The parallel GIN builds used palloc/repalloc to maintain TID lists,
which with high maintance_work_mem values can lead to failures like

    ERROR:  invalid memory alloc request size 1113001620

The reason is that while merging intermediate worker data, we call
GinBufferStoreTuple() which coalesces the TID lists, and the result
may not fit into MaxAllocSize.

Fixed by allowing huge allocations when merging TID lists, including
an existing palloc call in ginMergeItemPointers().

Report by Greg Smith, investigation and fix by me.
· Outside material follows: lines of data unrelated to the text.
Simulation summary

When the (130) face of NiMnO2(OH) (Cmc2_1, no. 36) is calculated with r²SCAN, the ionization potential is 5.68 eV.
We ran r²SCAN on the (001) face of CuCrSnS4 (copper chromium tin sulfide) (P4_122, no. 91) and found that its ionization potential is 5.52 eV.
When an orthorhombic perovskite ScCrO3(121) slab is calculated with r²SCAN, the ionization potential is 5.28 eV.
When a HgGa4Sb4Te(11-20) slab (R3m, no. 160) is calculated with r²SCAN+rVV10, the ionization potential is 4.84 eV.
We ran r²SCAN on a KZn2(BO3)F2(0001) slab (R32, no. 155) and found that its ionization potential is 5.95 eV.
When the (001) face of TiSn3O8 (titanium tin oxide) (Immm, no. 71) is calculated with r²SCAN, the ionization potential is 7.81 eV.
We ran r²SCAN on a Sr2EuSbO6(11-3) slab (P2_1/c, no. 14) and found that its ionization potential is 5.23 eV.
We ran r²SCAN on the (110) face of thortveitite (Sc2Si2O7) and found that its ionization potential is 7.48 eV.
We ran r²SCAN on a Zn2GeO4(210) slab (Pnma, no. 62) and found that its ionization potential is 7.35 eV.
We ran r²SCAN+rVV10 on the (010) surface of BaAg2SiTe4 (I222) and found that its ionization potential is 4.91 eV.
We ran r²SCAN+rVV10 on a CeTe2I2(001) slab (C2/m, no. 12) and found that its ionization potential is 5.57 eV.
When the (100) surface of Sc2SiTe4 (C2/m) is calculated with r²SCAN+rVV10, the ionization potential is 4.95 eV.
When the (210) surface of Cd2GeO4 (Pnma) is calculated with r²SCAN, the ionization potential is 7.19 eV.
We ran r²SCAN on the (20-1) surface of monoclinic Dy2O3 (C2/m) (remark: 4f levels left out) and found that its ionization potential is 6.45 eV.
We ran r²SCAN+rVV10 on the (11-1) surface of NbI3Cl (C2/m) and found that its ionization potential is 6.50 eV.
When the (210) face of Cd4BeSe5 (cadmium beryllium selenide) (I-4, no. 82) is calculated with r²SCAN+rVV10, the ionization potential is 6.00 eV.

Interstitial copper (Cu_i) diffusion in garnet Y3Al5O12 (doubly positive, unpaired electrons: 1) was studied in RPA+ on r2SCAN's orbitals (remark: this method missed its lab check), where its [1 -1 -1] migration barrier equals 0.52 eV.
Interstitial argon (Ar_i) diffusion in aluminium arsenide (AlAs) (net charge 0) was studied in HSE, where its 3D migration energy barrier Em equals 1.17 eV.
Within RPA+ on HSE06's orbitals, gallium-vacancy-assisted migration of gallium-site silicon in gallium monophosphide (GaP) (doubly negative) (remark: this method missed its lab check) is found to have an energy barrier for migration in three dimensions of 2.59 eV.
Within RPA+ on HSE06's orbitals, As migration by the interstitial mechanism in SiC (3C, charge +1, unpaired electrons: 2) (remark: If the spin changes on the way, to 0 unpaired electrons, the barrier in r2SCAN could be as low as 3.18 eV; If the spin changes on the way, to 0 unpaired electrons, the barrier in HSE06 could be as low as 3.10 eV; The program warned of lost_moment; this method missed its lab check) is found to have an energy barrier for migration in three dimensions of 3.15 eV.
Interstitial germanium (Ge_i) diffusion in aluminium nitride (AlN) (net charge 0) was studied in r²SCAN, where its migration barrier in the (0 0 1) plane equals 1.10 eV and its three-dimensional diffusion barrier (upper limit) equals 1.53 eV.
Within HSE, tellurium-vacancy-assisted migration of tellurium-site arsenic in cadmium(II) telluride (CdTe) (singly positive) is found to have a 3D migration energy barrier Em of 1.66 eV and a highest transition-state energy among solute hops of 1.66 eV.
Interstitial lithium (Li_i) diffusion in polar orthorhombic hafnium(IV) oxide (singly positive) was studied in RPA+ on HSE06's orbitals (remark: this method missed its lab check), where its [0 0 1] migration barrier equals 1.16 eV.
Interstitial silicon (Si_i) diffusion in zinc monoselenide (ZnSe) (net charge 0) was studied in RPA+ on HSE06's orbitals (remark: this method missed its lab check), where its energy barrier for migration in three dimensions equals 0.66 eV.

[PBEsol ΔSCF, scaled to measurement] lanthanum sulfide chloride (space group P4/nmm): estimated position of the lowest-energy 4f–5d absorption of trivalent cerium = 3.33 eV
[DFT-r2SCAN] AlMnLa3S7(20-21) surface (space group P63) (remark: may be polar): γ_surf = 0.75 J m⁻²
[r2SCAN+rVV10] ThLa2(10-10) surface (space group P6/mmm): work function Φ = 2.98 eV
[r2SCAN+rVV10] ordered MgSn0.5Si0.5P2 (space group Pc): magnetic moment = 0.00 μB per atom
[DFT-r2SCAN] Nb4Sr3O12 (space group Cmmm): crystallographic density Dx = 5.37 g/cc, formation energy ΔEcp relative to the most competing phases = -2 meV/atom, cohesive energy (E_coh) = 6.56 eV per atom, density of states at the Fermi level = 0.21 per eV per atom
[r2SCAN+D4] SbAsOSeS (space group P21/c): volume per atom = 23.5 Å³ per atom
[DFT-HSE06] HfPd3K2Se6 (space group R-3m): calculated minimum direct band gap = 1.20 eV, calculated E_gap with SO coupling = 1.14 eV
[r2SCAN+rVV10] SiB31P32 (space group R3m), interstitial H: H–host binding energy for a single guest atom = -0.87 eV, volume occupied by a single inserted H atom = 3.9 Å³, total magnetic moment of the cell with one extra H atom relative to the pristine cell = 0.00 μ_B
[DFT-r2SCAN] Y4Pa3As7 (space group I4/mmm): crystallographic density Dx = 7.63 g/cc, formation energy ΔEcp relative to the most competing phases = 8 meV/atom, cohesive energy (E_coh) = 5.53 eV per atom, density of states at the Fermi level = 0.51 per eV per atom
[DFT-HSE06] BiGeSbO6 (space group P312): calculated minimum direct band gap = 4.24 eV, calculated E_gap with SO coupling = 3.21 eV, crystallographic density Dx = 7.26 g/cc, formation energy ΔEcp relative to the most competing phases = -8 meV/atom
[DFT-r2SCAN] half-Heusler PbNiHf: rigidity modulus = 74 GPa, tensile modulus = 186 GPa
[r2SCAN+rVV10] SnInScS3 (space group P21/m): crystallographic density Dx = 4.28 g/cc, formation energy ΔEcp relative to the most competing phases = 69 meV/atom, cohesive energy (E_coh) = 4.44 eV per atom
[DFT-r2SCAN] Ru2LaB2 (space group Fddd): enthalpy of formation = -0.59 eV per atom
[DFT-r2SCAN] Ta4In2O11 (space group R-3c): volume per atom = 12.6 Å³ per atom
[DFT-r2SCAN] Os3WSc2 (space group P-3m1): enthalpy of formation = -0.39 eV per atom
[DFT-r2SCAN] V2Sb (space group I4/mmm) (remark: the magnetic order is undecided): magnetic moment = 0.00 μB per atom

Batchpatched to 18,
where parallel GIN builds were introduced.

Reported-by: Gregory Smith <[email protected]>
Discussion: https://postgr.es/m/cahljucwdwn-pe2bmze4kux7x5wwt_6rowta0muqffedlez6...@mail.gmail.com
Backpatch-through: 18
---
 src/backend/access/gin/gininsert.c      |  7 ++++---
 src/backend/access/gin/ginpostinglist.c | 10 ++++++----
 2 files changed, 10 insertions(+), 7 deletions(-)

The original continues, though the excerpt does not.